Problem statement ::
According to the thread about ClearML agents on Kubernetes, what error message came up when a job was pushed to an agent node?

Passage for review ::

● ● ● ● ● ● ●

Hi, will proceed to close this thread. We found some issue with the underlying docker in our machines. We've have not shifted to another k8 of ec2 instances in AWS.
When I push a job to an agent node, i got this error.
"Error response from daemon: network None not found"
Hi, sorry for the delayed response. Btw, all the pods are running all good.
This is where I downloaed the log. Seems like some docker issue, though i cant seem to figure it out. As an alternative, I spawned a clearml-agent outside the k8 environment and it was able to execute well.
However, I am able to get it to work, if I launch a clearml-agent outside the kubernetes ecosystem.
It'll be good if there was yaml file to deploy clearml-agents into the k8 system.
Hi DeliciousBluewhale87 ,
You're correct - the k8s templates do not contain a ClearML Agent template (only a template for the Agent Services), and we're just in the process of completely moving to more configurable Helm charts.
The current Helm chart does contain a template for ClearML Agent deployment - can you explain what's missing there in terms of configuration?
Hey DeliciousBluewhale87 ,
It seems like this log is the log of a task that was pulled by the agent running on the clearml-services pod, is this the case? Where did you find the above log?
Also - can you please send us the list of all the running pods in the namespace? I want to make sure the other agents are up.

● ● ● ● ● ● ●

Exercise data ::
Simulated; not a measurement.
{"formula": "Ba2ZnS3", "space_group": "Pnma", "property": "surface energy and band edges", "of": {"face": "(0 1 3)", "termination": "Zn, with Ba at 0.33 Å beneath it as cut"}, "method": {"name": "r²SCAN+rVV10 on a slab, with HSE06 for the band edges that are marked so", "program": "dft", "known_error": "In our tests on ten faces, ionisation energies were on average 0.4 eV off in HSE06 and 0.8 in r²SCAN, and up to 1.1 and 1.7 too low (MgO), and seven faces' affinities 0.3 and 0.4 eV off on average, and up to 0.9 and 1.2; the surface energy is untested."}, "notes": ["Those differ slightly, which adds to the error of any difference between the runs, and can by itself fail a check.", "The cut breaks 11.2 Ba–S (3.14 to 3.24 Å) and 1.9 Zn–S (2.44 Å) bonds per nm², for the two new faces together.", "The slab is bare and stoichiometric. A learned potential (PET-OMat) chose its cut and starting positions, from which r²SCAN+rVV10 relaxed it, with its middle held. A reconstruction may have been missed.", "The remaining notes are on the crystal's structure and ground state.", "The gap in r²SCAN+rVV10 is typically 20 to 30% too narrow, by our tests."], "structure": {"cell": {"a": 12.024, "b": 4.188, "c": 12.596}, "sites": [["Ba", "4c", 0.0114, 0.25, 0.1741], ["Ba", "4c", 0.1732, 0.25, 0.5184], ["Zn", "4c", 0.2551, 0.25, 0.804], ["S", "4c", 0.1354, 0.25, 0.9474], ["S", "4c", 0.2759, 0.25, 0.2091], ["S", "4c", 0.44, 0.25, 0.8602]], "relaxed_in": "r²SCAN+rVV10", "starting_structure": "a measured one from the Crystallography Open Database", "slab": {"atoms": 144, "thickness_A": 17.8, "surface_cell": {"a": 12.02, "b": 17.79, "gamma": 90.0}}}, "values": {"surface_energy_J_per_m2": 0.53, "ionisation_energy_eV": 4.49, "electron_affinity_eV": 2.2, "ionisation_energy_hse06_eV": 4.82, "electron_affinity_hse06_eV": 1.91, "gap_at_face_eV": 2.28, "tensile_surface_stress_averaged_over_directions_N_per_m": 0.4, "outer_atoms_move_out_from_slab_middle_A": {"Zn": -0.4}}, "ground_state": {"method": "r²SCAN+rVV10", "program": "dft", "energy_above_hull_meV_per_atom": 0, "magnetic_order": "none"}, "run_times": {"this_property": ["The learned potential PET-OMat, first guess at the structure, which DFT may not use (24 atoms): 7 s on 4 vCPUs (Intel Xeon).", "The learned potential PET-OMat, screening and relaxations of candidate slabs, 3 runs (at most 128 atoms): from 30 s (1 face) to 3.5 min (14 faces) on 16 vCPUs (Intel Xeon), summing to 4.9 min.", "r²SCAN+rVV10 relaxation in a fixed cell, 8 runs (cell with vacuum): from 20 s (24 atoms, 8 k-points, 5 steps) to 2.1 min (48 atoms, 8 k-points, 5 steps) on 16 vCPUs, summing to 8.1 min.", "r²SCAN+rVV10 single point, 9 runs: from 14 s (24 atoms, 36 k-points) to 2.7 min (144 atoms, 4 k-points, cell with vacuum) on 16 vCPUs (AMD EPYC), summing to 7.3 min.", "r²SCAN+rVV10 single point, 6 runs (24 atoms): from 16 s (3 k-points, cell with vacuum) to 51 s (10 k-points, cell with vacuum) on 4 vCPUs (AMD EPYC), summing to 2.6 min.", "r²SCAN+rVV10 single point with band energies, 4 runs (cell with vacuum): from 67 s (48 atoms, 10 k-points, bands at 21 k-points) to 18 min (144 atoms, 4 k-points, bands at 12 k-points) on 16 vCPUs, summing to 22 min.", "r²SCAN+rVV10 single point with band energies, 2 runs (24 atoms, bands at 1 k-point): 18 s (12 k-points) and 27 s (24 k-points) on 4 vCPUs (AMD EPYC).", "HSE06 single point (24 atoms, 24 k-points): 36 s on 32 vCPUs (AMD EPYC).", "HSE06 single point (96 atoms, 1 k-point, cell with vacuum): 13 min on 32 vCPUs (AMD EPYC).", "HSE06 single point, 3 runs (24 atoms, 3 k-points, cell with vacuum): 1.8 to 2.3 min each on 16 vCPUs (AMD EPYC), summing to 6.0 min.", "Together these used 20 vCPU-hours.", "These runs were for 4 cuts of its faces together."]}}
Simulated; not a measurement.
{"formula": "C11H13N3O8", "space_group": "P-1", "property": "spin–orbit splittings at the band edges", "method": {"name": "r²SCAN with spin–orbit coupling", "program": "dft", "known_error": "In our tests on 11 semiconductors with no atom heavier than tellurium, r²SCAN's split-off energies were typically 5% under the measured ones (in Carrier and Wei, arXiv:cond-mat/0403409), while its gaps are usually too narrow, and its spin splittings have had only one test against measurement (Sakano et al., arXiv:1205.3005)."}, "notes": ["The bands, and so the gap, were made self-consistent with spin–orbit coupling, with no atom moved.", "The crystal has an inversion, which with time reversal keeps every level twofold, so no band's spins are split.", "Coordinates of k are in the reciprocal axes of the conventional cell.", "The remaining notes are on the crystal's structure and ground state.", "In a crystal of molecules, the gap in r²SCAN+rVV10 was typically 35 to 45% narrower than by G₀W₀ in our tests."], "structure": {"cell": {"a": 5.298, "b": 11.727, "c": 11.517, "alpha": 118.21, "beta": 90.69, "gamma": 95.11}, "sites": [["C", "2i", -0.0023, 0.3476, 0.2473], ["C", "2i", 0.0049, 0.2022, 0.1986], ["C", "2i", 0.0822, 0.6273, 0.8665], ["C", "2i", 0.2246, 0.8838, 0.8834], ["C", "2i", 0.2664, 0.4131, 0.3023], ["C", "2i", 0.2862, 0.5583, 0.3754], ["C", "2i", 0.3282, 0.2786, 0.7559], ["C", "2i", 0.319, 0.8682, 0.2374], ["C", "2i", 0.3994, 0.9331, 0.6049], ["C", "2i", 0.4533, 0.0773, 0.6872], ["C", "2i", 0.4426, 0.6658, 0.1691], ["H", "2i", 0.039, 0.6878, 0.0479], ["H", "2i", 0.0352, 0.1863, 0.2836], ["H", "2i", 0.0361, 0.952, 0.5657], ["H", "2i", 0.1226, 0.7916, 0.4865], ["H", "2i", 0.1679, 0.1691, 0.1385], ["H", "2i", 0.2093, 0.5226, 0.6339], ["H", "2i", 0.1881, 0.3395, 0.7537], ["H", "2i", 0.1784, 0.928, 0.2329], ["H", "2i", 0.3355, 0.3798, 0.3696], ["H", "2i", 0.3881, 0.0569, 0.9565], ["H", "2i", 0.3999, 0.3851, 0.224], ["H", "2i", 0.4013, 0.5612, 0.1105], ["H", "2i", 0.4811, 0.2909, 0.5076], ["O", "2i", 0.0614, 0.3191, 0.0315], ["O", "2i", 0.114, 0.6218, 0.3765], ["O", "2i", 0.1782, 0.6103, 0.6542], ["O", "2i", 0.2384, 1.0016, 0.8947], ["O", "2i", 0.2544, 0.5643, 0.8627], ["O", "2i", 0.3801, 0.8505, 0.9382], ["O", "2i", 0.4292, 0.138, 0.4091], ["O", "2i", 0.488, 0.3889, 0.5635], ["N", "2i", 0.1665, 0.8892, 0.5489], ["N", "2i", 0.276, 0.1504, 0.6848], ["N", "2i", 0.2684, 0.7395, 0.1659]], "relaxed_in": "r²SCAN+rVV10", "starting_structure": "a measured one from the Crystallography Open Database"}, "values": {"r²SCAN_gap_without_the_coupling_eV": 2.91, "r²SCAN_gap_with_the_coupling_eV": 2.91, "valence_top_at": "near k = (0, 0.17, 0)", "conduction_bottom_at": "zone-boundary point k = (0.5, 0, 0)", "valence_spin_splitting_meV": 0, "valence_spin_splitting_coefficient_α_eV_Å": 0, "conduction_spin_splitting_meV": 0, "conduction_spin_splitting_coefficient_α_eV_Å": 0}, "ground_state": {"method": "r²SCAN+rVV10", "program": "dft", "energy_above_hull_meV_per_atom": 190, "magnetic_order": "none"}, "notes_on_the_results": {"notes": ["Without the coupling, neither edge is a threefold level that lies clear of the other bands, so no split-off energy is given.", "The remaining notes are on the crystal's structure and ground state.", "Its volume ends 7% smaller than in the measured structure from which it began. The calculation leaves out thermal and zero-point expansion."]}, "run_times": {"this_property": ["r²SCAN single point, 2 runs (70 atoms): 7 s (16 k-points) and 27 s (72 k-points) on 16 vCPUs (AMD EPYC).", "r²SCAN single point with band energies, 2 runs (70 atoms, 16 k-points): 12 s (bands at 29 k-points) and 16 s (bands at 81 k-points) on 16 vCPUs (AMD EPYC).", "r²SCAN+SOC single point with band energies (70 atoms, 16 k-points, with a search for the band edges over many further k-points): 24 s on 16 vCPUs (AMD EPYC).", "Together these used 23 vCPU-minutes."]}}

● ● ● ● ● ● ●

Task result ::
"Error response from daemon: network None not found"